“Students of UC Riverside are against the violence in Saudi Arabia” read the large black letters scrawled onto a plain, white canvas by UC Riverside’s Abyssinian Student Union (ASU) President Menbere Dejenie and fellow ASU member Leah Takele. The yellows, greens and reds of Ethiopia’s national colors took the form of headbands, flags and long, plastic horns used by energized protesters, who stood for hours on end on the sidewalks of Sawtelle Boulevard in Los Angeles. Handmade cardboard signs exhibited photos of Ethiopian violence with an individual’s bloodied head, exposing a smashed-in cranium with bloody brain nerve endings, held up for display.

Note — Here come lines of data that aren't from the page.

Computed values

DFT (r2SCAN) gives MoNb₃Ta₄ (#123) a D_calc of 12.91 g/cm3, a mean nearest-neighbour distance of 2.825 Å, a cell parameter a of 3.273 Å, a c of 13.19 Å and a mean first-shell distance ⟨R⟩ for the Ta site of 2.957 Å.

hybrid DFT (HSE06) predicts that MgO₆Sn₂Zn (#146) has a D_calc of 6.198 g/cm3, a mean nearest-neighbour distance of 2.032 Å, a cell parameter a of 5.273 Å, a c of 14.13 Å and a mean bond length between the Mg site and its 6 nearest neighbours of 2.127 Å.

DFT (r2SCAN) predicts that AuCuGaMg (#216) has a D_calc of 9.559 g/cm3, a mean nearest-neighbour distance of 2.714 Å, a cell parameter a of 6.269 Å and a mean bond length between the Au site and its 8 nearest neighbours of 2.714 Å.

Experimentally, AsNaSn (P63mc) has a = 4.015, c = 11.766 Å (single crystal, 300 K, single-crystal X-ray diffraction). r²SCAN+D3(BJ) gives AsNaSn (#186) a D_calc of 4.520 g/cm3, a mean nearest-neighbour distance of 2.795 Å, a cell parameter a of 4.010 Å, a c of 11.43 Å and a mean bond length between the As site and its 3 nearest neighbours of 2.691 Å.

DFT (PBEsol) gives Sc3PtIn2 (P4/mmm) a D_calc of 7.650 g/cm3, a mean nearest-neighbour distance of 2.934 Å, a cell parameter a of 3.316 Å, a c of 11.05 Å and a mean bond length between the Pt site and its 8 nearest neighbours of 2.814 Å.

DFT (r2SCAN) gives Al₃YZn₂ (#191) a D_calc of 4.649 g/cm3, a mean nearest-neighbour distance of 2.695 Å, a cell parameter a of 5.478 Å, a c of 4.131 Å and a mean bond length between the Zn site and its 6 nearest neighbours of 2.601 Å.

DFT (r2SCAN) gives Mo₂NbRhTa₂ (#139) a D_calc of 12.62 g/cm3, a mean nearest-neighbour distance of 2.750 Å, a cell parameter a of 4.551 Å, a c of 19.05 Å, an average distance from Ta to its 14 nearest neighbors of 2.962 Å and an average distance from Nb to its 14 nearest neighbors of 2.953 Å.

In experiments on AlSb (F-43m), the density is 4.26 g/cm³ (300 K). DFT (r2SCAN) predicts that AlSb (#194) has a D_calc of 5.287 g/cm3, a mean nearest-neighbour distance of 2.860 Å, a cell parameter a of 4.112 Å, a c of 6.382 Å and a mean bond length between the Sb site and its 6 nearest neighbours of 2.860 Å.

DFT (r2SCAN) gives LaPd4Zn (F-43m) a D_calc of 9.605 g/cm3, a mean nearest-neighbour distance of 2.822 Å, a cell parameter a of 7.581 Å and a mean bond length between the Pd site and its 6 nearest neighbours of 2.680 Å.

DFT (r2SCAN) predicts that I₂Mg₂SSb₂Se₃ (#8) has a D_calc of 4.891 g/cm3, a mean nearest-neighbour distance of 2.656 Å, a cell parameter a of 13.56 Å, a cell parameter along the b axis of 4.037 Å, a c of 10.12 Å and a conventional-cell β of 92.57 °.

DFT (r2SCAN) gives AsCMgSc₂ (#123) a D_calc of 3.969 g/cm3, a mean nearest-neighbour distance of 2.349 Å, a cell parameter a of 4.477 Å, a c of 4.199 Å and a mean bond length between the As site and its 12 nearest neighbours of 3.101 Å.

DFT (r2SCAN) predicts that LaTiC (Pmmn) has a D_calc of 5.247 g/cm3, a mean nearest-neighbour distance of 2.280 Å, a cell parameter a of 3.403 Å, a cell parameter along the b axis of 4.251 Å, a c of 8.697 Å and a mean bond length between the Ti site and its 4 nearest neighbours of 2.145 Å.

DFT (r2SCAN) gives AsGa₃P₂ (#119) a D_calc of 4.554 g/cm3, a mean nearest-neighbour distance of 2.381 Å, a cell parameter a of 3.905 Å, a c of 16.55 Å and a mean bond length between the Ga site and its 4 nearest neighbours of 2.391 Å.

DFT (r2SCAN) gives GaNbRu₃Ti (#38) a D_calc of 9.764 g/cm3, a mean nearest-neighbour distance of 2.636 Å, a cell parameter a of 3.118 Å, a cell parameter along the b axis of 4.313 Å, a c of 12.99 Å and a mean bond length between the Ga site and its 14 nearest neighbours of 2.834 Å.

The Saudi government began a crackdown on undocumented immigrants after they were given a seven-month amnesty period to formalize their status by Nov. 4. The deportations have triggered violence between Saudi police forces and Ethiopians leaving the country. And in response to such violence, about 13 ASU members participated in a demonstration, which took place in front of the Royal Embassy of Saudi Arabia. The ASU members sported black clothing and gave off rumbling cheers with their fellow demonstrators as a sign of solidarity with the Ethiopian community during the protest — a protest so prominent, the embassy needed to be closed down for the day.

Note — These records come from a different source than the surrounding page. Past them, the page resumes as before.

{"formula": "GaAl3", "sg": "Pm-3m", "case": "spin-orbit: if heavy", "xc": "r²SCAN with the coupling to phonons", "linear specific heat coefficient γel (r2SCAN, incl. any SOC correction) [mJ/(mol K²)]": 5.37}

Computed values

## ordered Mg0.5Hg0.5Al2O4 [F-43m]
PBE0@PBE results
theoretical minimum direct energy gap: 4.821 eV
Crystal, Symmetry, Theory, Remark, Enthalpy of mixing ΔH_mix from the P42/mnm end members BaO and SrO [meV atom⁻¹]
BaSrO2, Cmmm, MACE-MPA-0 (machine-learned potential), doubtful: the cell and its end members may not have kept one structure, 3.542
ordered Ba0.75Sr0.25O, Amm2, AM05, doubtful: the cell and its end members may not have kept one structure, 7.996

“Abyssinian” is a collective term that is used to describe individuals originating from Ethiopia or Eritrea, explained Dejenie. Founded in 2005, the student organization brings together the cultures and heritages from each country, while promoting community service, academic advancement and social engagement. “ASU is different from other universities’ (organizations) because we choose to unify two countries that other schools do not (due to) the history of political tension between the two countries,” Dejenie said, referring to the conflict-laden secession of Eritrea from Ethiopia in 1993.
Takele held the concern that Ethiopians working in Saudi Arabia faced mistreatment due to Saudi Arabia’s recent anti-immigration policies. “A lot of Ethiopian women do not work in our countries because there aren’t a lot of jobs given for them,” Takele explained, saying that undocumented Ethiopians are being sent to detention camps prior to being deported. The Ethiopian government is spending $2.6 million in relief programs to assist in the return and rehabilitation of its citizens in Saudi Arabia; 50,000 Ethiopians have since been returned to their homeland with an additional 30,000 planned for repatriation, according to Ethiopian foreign ministry spokesman Dina Mufti.
According to Ethiopia’s Ministry of Labour and Social Affairs, about 200,000 Ethiopian women searched for employment abroad in 2012. The International Labour Organization reports that 27 percent of women and 13 percent of men are unemployed, with a majority of Ethiopians making less than two U.S. dollars a day. The Ethiopian government reported three of its civilians were killed in a confrontation with Saudi security forces.
ASU was also joined by student groups from UCLA, UC Irvine and Anaheim’s Cypress College. The exuberant crowds exchanged chants with one another, who screamed, “What do we need? Justice. We are Ethiopians. We are hard working.” Additional chants condemned the Saudi government and said, “Shame on you. Shame on Saudi terrorists.”
Organized by the Global Alliance for the Rights of Ethiopians in Saudi Arabia, the demonstration drew hundreds of protesters and spectators for nearly five hours. Given prior notice of the protest, members of the West Los Angeles Police Department and local spectators enjoying their afternoon brunch watched with curious eyes at the march that soon unraveled in the sidewalks and in the streets.
Swarmed by a small group of local reporters, protest co-organizer Dan Teshome passed out press releases which condemned the alleged actions taken by the Saudi Arabian government, leading to the killings, gang rape and severe beatings of Ethiopian immigrants. He called for the government to halt systemic violations of human and civil rights to the Ethiopian community.
Taking brief steps away from the cacophonous background, Teshome explained how the protest was started. “We go through our churches, womens’ groups … and organizations all over the world. So that’s how you network,” said Teshome. “To show what the Saudi government did to women in general, not just Ethiopians. It’s hell for women.”
ASU posted a continuing change.org petition, which calls for the United Nations and the United States to place international pressure on the Saudi Arabian government to respect laws governing safe security practices across the world.
When asked her reasoning behind attending the protest, Dejenie said, “ASU decided collectively to attend a protest … in order to spread awareness about the atrocious violence acts that are occurring to our people in Saudi Arabia. As students who belong to a club that identified with the Ethiopian and Eritrean ethnicity, we saw it as our duty to help people realize the violence, rapes and murders that are occurring overseas to Ethiopians without legitimate reason.”